The consolations were obviously fewer in the Banner camp. Joint-manager Donal Moloney acknowledged that it had been “a difficult week, and a difficult day today.” He added: “Fair play to Limerick, they brought a really top class performance today. They are a good bit ahead of us throughout the entire game.

“Guys wanted to react. Limerick also wanted to react as well. They brought the best performance today through the field. We have got to recognise that.

“No matter what we tried they seemed to be able to close us down. They seemed to have more energy than us. I don’t know whether last week’s defeat had an impact on us in terms of the energy we brought to the table but Limerick were definitely a good bit ahead of us today.

“I’ll tell you in a week’s time (how difficult it is to turn around). But seriously, of course it is difficult.”

Coupled with Saturday night’s win for Cork over Waterford, yesterday’s result means the competition remains alive on the last weekend. More than alive: one county will be bitterly disappointed after events in Ennis and Thurles next Sunday, as teatime that afternoon will end their season.

Limerick-Tipperary will surely - surely - provide a contest worthy of the name. Kiely’s point about Limerick shaking off a little rust and reaching the necessary pitch is well made, and in Tipperary they’ll encounter a machine that hasn’t yet been troubled by an opponent in the championship. The key here may be Limerick’s half-forwards and their thirst for work, as a decent service from the Tipperary half-backs.... Sorry, the competitive element died so early yesterday afternoon that a glance in the crystal ball was about the most entertaining option left to us as the sun began to sink behind the Clare hills.

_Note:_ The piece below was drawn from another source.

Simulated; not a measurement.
{"formula": "LaCeN2", "space_group": "R-3m", "property": "relaxed structure and formation energy", "method": {"name": "r²SCAN", "program": "dft", "known_error": "On compounds other than oxides and halides in our tests, it missed measured formation enthalpies by 0.06 eV per atom and volumes by 1.6% on average."}, "notes": ["A learned potential took the relaxation's first steps, and DFT finished it. No distortion of lower symmetry was looked for, except any that an order of spins or orbitals brings, so the crystal may be unstable against one.", "The hull is built from a list of measured and predicted phases of these elements, in the same method. Most of those were relaxed by a learned potential and then loosely by DFT, which in a few left the potential's cell as it was.", "The states at the Fermi level are averaged over about 0.1 eV.", "The formation energy is relative to double hcp La, fcc Ce and N₂ molecules.", "Our list of phases has no other structure of this formula, so none was compared.", "The relaxed crystal is itself among the listed phases, one from the Materials Project.", "r²SCAN leaves the 4f electron of trivalent Ce at the Fermi level, which can make an insulator a metal. A partly filled 4f shell has several states in r²SCAN, and a calculation can end in one that is up to 0.1 eV per atom above the lowest.", "r²SCAN can give a metal moments that are too large, or that the real one lacks, and can choose the wrong order.", "The moment on Ce is the spin alone, without the orbital moment, which opposes the spin and is usually larger."], "caution": "Some of these results are doubtful; see the notes after them.", "structure": {"cell": {"a": 3.654, "c": 17.994}, "sites": [["La", "3a", 0, 0, 0], ["Ce", "3b", 0, 0, 0.5], ["N", "6c", 0, 0, 0.2439]], "relaxed_in": "r²SCAN", "before_relaxation": {"source": "a calculated one from the Materials Project", "space_group": "R-3m", "cell": {"a": 3.654, "c": 17.981}, "sites": [["La", "3a", 0, 0, 0], ["Ce", "3b", 0, 0, 0.5], ["N", "6c", 0, 0, 0.2441]]}}, "values": {"formation_energy_eV_per_atom": -1.62, "energy_above_hull_meV_per_atom": 0, "cohesive_energy_eV_per_atom": 5.99, "band_gap_eV": 0.0, "states_at_fermi_level_per_eV_per_atom": 0.57, "unenhanced_sommerfeld_coefficient_mJ_per_K2_per_mol_of_atoms": 1.34, "density_g_per_cm3": 7.35, "volume_Å3_per_atom": 17.34, "magnetic_order": "antiferromagnetic", "kind_of_order_is_decided_in_this_method": false, "net_moment_μB_per_formula_unit": 0.0, "dimensions_of_bonding": 3, "is_polar": false, "nearest_neighbours_Å": {"Ce–N": 2.53, "La–N": 2.65}, "neighbours": {"La": "6 N at 2.65 Å, 6 La at 3.65 Å and 6 Ce at 3.67 Å [LaN₆ octahedron]", "Ce": "6 N at 2.53 Å, 6 Ce at 3.65 Å and 6 La at 3.67 Å [CeN₆ octahedron]", "N": "3 Ce at 2.53 Å and 3 La at 2.65 Å"}, "lowest_mixture_of_other_formulas": [{"formula": "La5CeN6", "space_group": "C2/m", "share_of_atoms": 0.6, "formation_energy_eV_per_atom": -1.561, "structure_is_from": "Alexandria"}, {"formula": "CeN", "space_group": "Fm-3m", "share_of_atoms": 0.4, "formation_energy_eV_per_atom": -1.7, "structure_is_from": "the Materials Project"}], "energy_above_that_mixture_meV_per_atom": -4}, "notes_on_the_results": {"notes": ["Through its 6 N, La shares edges with 6 La and 6 Ce, and corners with 6 Ce. Through its 6 N, Ce shares edges with 6 La and 6 Ce, and corners with 6 La.", "The magnetic order is undecided, since the lowest states are too close to rank with confidence."]}, "run_times": {"relaxation_and_ground_state": ["r²SCAN single point, 20 runs: from 6 s (4 atoms, 500 k-points, light settings) to 1.8 min (8 atoms, 100 k-points, spin-polarised, light settings) on 4 vCPUs, summing to 12 min.", "r²SCAN single point, 4 runs (spin-polarised): from 38 s (16 atoms, 196 k-points, light settings) to 5.5 min (16 atoms, 1,200 k-points) on 16 vCPUs (AMD EPYC), summing to 8.3 min.", "r²SCAN relaxation (4 atoms, 500 k-points, spin-polarised, 6 steps): 76 s on 4 vCPUs (AMD EPYC).", "r²SCAN relaxation (4 atoms, 2,916 k-points, spin-polarised, 7 steps): 31 s on one H100 GPU.", "r²SCAN relaxation (4 atoms, 4,800 k-points, spin-polarised, 7 steps): 3.1 min on 16 vCPUs (AMD EPYC).", "r²SCAN single point with band energies (8 atoms, 2,400 k-points, bands at 184 k-points, spin-polarised): 2.7 min on 4 vCPUs (AMD EPYC).", "Together these used 4.1 vCPU-hours and 31 s of an H100."]}}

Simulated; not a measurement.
{"formula": "C24H16Cl4Hg2N6", "space_group": "P-1", "property": "effective masses", "method": {"name": "r²SCAN+rVV10 without spin–orbit coupling or phonons, as the bare bands' conductivity masses, averaged over each edge's carriers at 300 K", "program": "The DFT code and BoltzTraP2 26.3.1"}, "notes": ["A carrier's mass is the harmonic mean over directions.", "The distance to the next band is the least at one k-point, among the states within 0.1 eV of the edge.", "Values are capped at 50 mₑ. A heavier mass is only rough, and the interpolation's noise can make it far too light.", "Coordinates of k are in the reciprocal axes of the conventional cell.", "The remaining notes are on the crystal's structure and ground state.", "In a crystal of molecules, the gap in r²SCAN+rVV10 was typically 35 to 45% narrower than by G₀W₀ in our tests."], "caution": "The crystal's structure or ground state is in some doubt; see the notes after the results.", "values": {"electron_mass_mₑ": 4.7, "electron_masses_by_direction_mₑ": {"at 10° from a": 1.9, "at 19° from [110]": 11, "normal to the ab plane": "over 50"}, "electron_density_of_states_mass_mₑ": 5.6, "effective_density_of_conduction_states_at_300_K_per_cm3": 3.3e+20, "conduction_bottom_at": "zone-boundary point k = (0.5, 0, −0.5)", "distance_to_the_next_conduction_band_eV": 0.28, "hole_mass_mₑ": 4.9, "hole_masses_by_direction_mₑ": {"at 15° from [111]": 2.3, "at 20° from [1−11]": 8.8, "at 23° from [10−1]": 18}, "hole_density_of_states_mass_mₑ": 6.9, "effective_density_of_valence_states_at_300_K_per_cm3": 4.5e+20, "valence_top_at": "zone-boundary point k = (0.5, 0, 0)", "distance_to_the_next_valence_band_eV": 0.02}, "structure": {"cell": {"a": 6.857, "b": 9.273, "c": 10.656, "alpha": 110.76, "beta": 98.76, "gamma": 101.59}, "sites": [["Hg", "2i", -0.0049, 0.4056, 0.2852], ["C", "2i", 0.1071, 0.0505, 0.1328], ["C", "2i", 0.1493, 0.9285, 0.0247], ["C", "2i", 0.1973, 0.1044, 0.2831], ["C", "2i", 0.2078, 0.9932, 0.3421], ["C", "2i", 0.2803, 1.0494, 0.4845], ["C", "2i", 0.3261, 0.3156, 0.4945], ["C", "2i", 0.3228, 0.8572, 0.0377], ["C", "2i", 0.3454, 0.2138, 0.5617], ["C", "2i", 0.3429, 0.1361, 0.8504], ["C", "2i", 0.4652, 0.6538, 0.9351], ["C", "2i", 0.3583, 0.2803, 0.9572], ["C", "2i", 0.4981, 0.9354, 0.1464], ["N", "2i", 0.0368, 0.8815, 0.8965], ["N", "2i", 0.2497, 0.2627, 0.3584], ["N", "2i", 0.31, 0.7194, 0.9329], ["H", "2i", 0.1604, 0.8654, 0.2788], ["H", "2i", 0.286, 0.9644, 0.5325], ["H", "2i", 0.2074, 0.0767, 0.7652], ["H", "2i", 0.3704, 0.4448, 0.5514], ["H", "2i", 0.2377, 0.3405, 0.9602], ["H", "2i", 0.4121, 0.2637, 0.672], ["H", "2i", 0.4494, 0.5436, 0.8472], ["H", "2i", 0.5156, 0.052, 0.2259], ["Cl", "2i", 0.207, 0.6904, 0.5791], ["Cl", "2i", 0.17, 0.5734, 0.189]], "relaxed_in": "r²SCAN+rVV10", "starting_structure": "a measured one from the Crystallography Open Database"}, "ground_state": {"method": "r²SCAN+rVV10", "program": "dft", "energy_above_hull_meV_per_atom": 281, "magnetic_order": "none"}, "notes_on_the_results": {"notes": ["The conduction band comes within 0.02 eV of its bottom at the zone-boundary point k = (0.5, 0, 0) too.", "Electrons, whose edge lies at the zone-boundary point k = (0.5, 0, −0.5): 1.85 mₑ at 10° from a, 11.4 at 19° from [110] and 220 normal to the ab plane, with a harmonic mean of 4.73. Their band comes within 0.02 eV of that edge at the zone-boundary point k = (0.5, 0, 0), where the gap counts as direct. Their density-of-states mass, with all bands and valleys, is 5.59 mₑ. At the edge's own wavevector, the next band lies 0.44 eV higher. Among the states within 0.1 eV of the edge, that vertical distance falls to about 0.28 eV.", "The remaining notes are on the crystal's structure and ground state.", "The crystal's relaxation moved far from the starting structure.", "Its volume ends 6% smaller than in the measured structure from which it began. The calculation leaves out thermal and zero-point expansion."], "on_the_method": {"known_error": "We have no test on crystals of molecules or on bands as narrow as its electrons' and holes', whose masses depend strongly on the functional, and whose real carriers often hop as small polarons."}}, "run_times": {"this_property": ["r²SCAN+rVV10 single point with band energies, 6 runs (52 atoms, 24 k-points): from 14 s (bands at 1 k-point) to 2.3 min (bands at 297 k-points) on 16 vCPUs, summing to 6.6 min.", "BoltzTraP2, band interpolation and Boltzmann transport (52 atoms, 6 bands, 528 irreducible k-points): 4 s on 4 vCPUs (Intel Xeon).", "Together these used 1.8 vCPU-hours."]}}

The Banner face a hard week after yesterday’s defeat, which exposed issues with their restarts and ball retention up front. In retrospect the defeat of Waterford in Walsh Park has been devalued by the Deise’s self-combustion since then, and two double-digit defeats aren’t ideal preparation for a Cork side with everything to play for.

Limerick boss John K i e l y : We got our cohesiveness a s a team right.
Limerick boss John K i e l y : We got our cohesiveness a s a team right.

Yet Clare are at home. They still have a chance of making it through to the All-Ireland series. Cork don’t have a great record in Cusack Park. Could the Banner turn it around and kickstart their season in the middle of June?

Hard to see. Possible, but difficult to conjure right now.

The long stretches yesterday when Limerick were bossing the game and moving the ball smoothly through the lines also left plenty of time for speculation.

Why the high number of Munster hurling blow-outs this year compared to last season, for instance? What happened to the power of home advantage which seemed so strong in 2018? Have teams now become accustomed to the demands and able to pace themselves, and condition their players to peak at the right time?

Good to see, though, that however high the stakes, people haven’t compromised their standards.

At one point in the first half in Limerick yesterday Clare won a hotly contested line-ball - Banner joint-manager Moloney came hurrying down the line to encourage the linesman and Limerick boss Kiely invited him to resume his position in front of his own bench with extreme prejudice.

The game was still a contest as Peter Duggan was winding up to take the sideline, but Kiely couldn’t help himself. The Limerick man stepped in quickly to remove the 65-metre flag near Duggan in case it interfered with the Clareman’s stroke.

This writer asked Kiely about the gesture after the game.

“Isn’t it what any decent man would do?” was the response.

Old West or New West, the courtesies still obtain.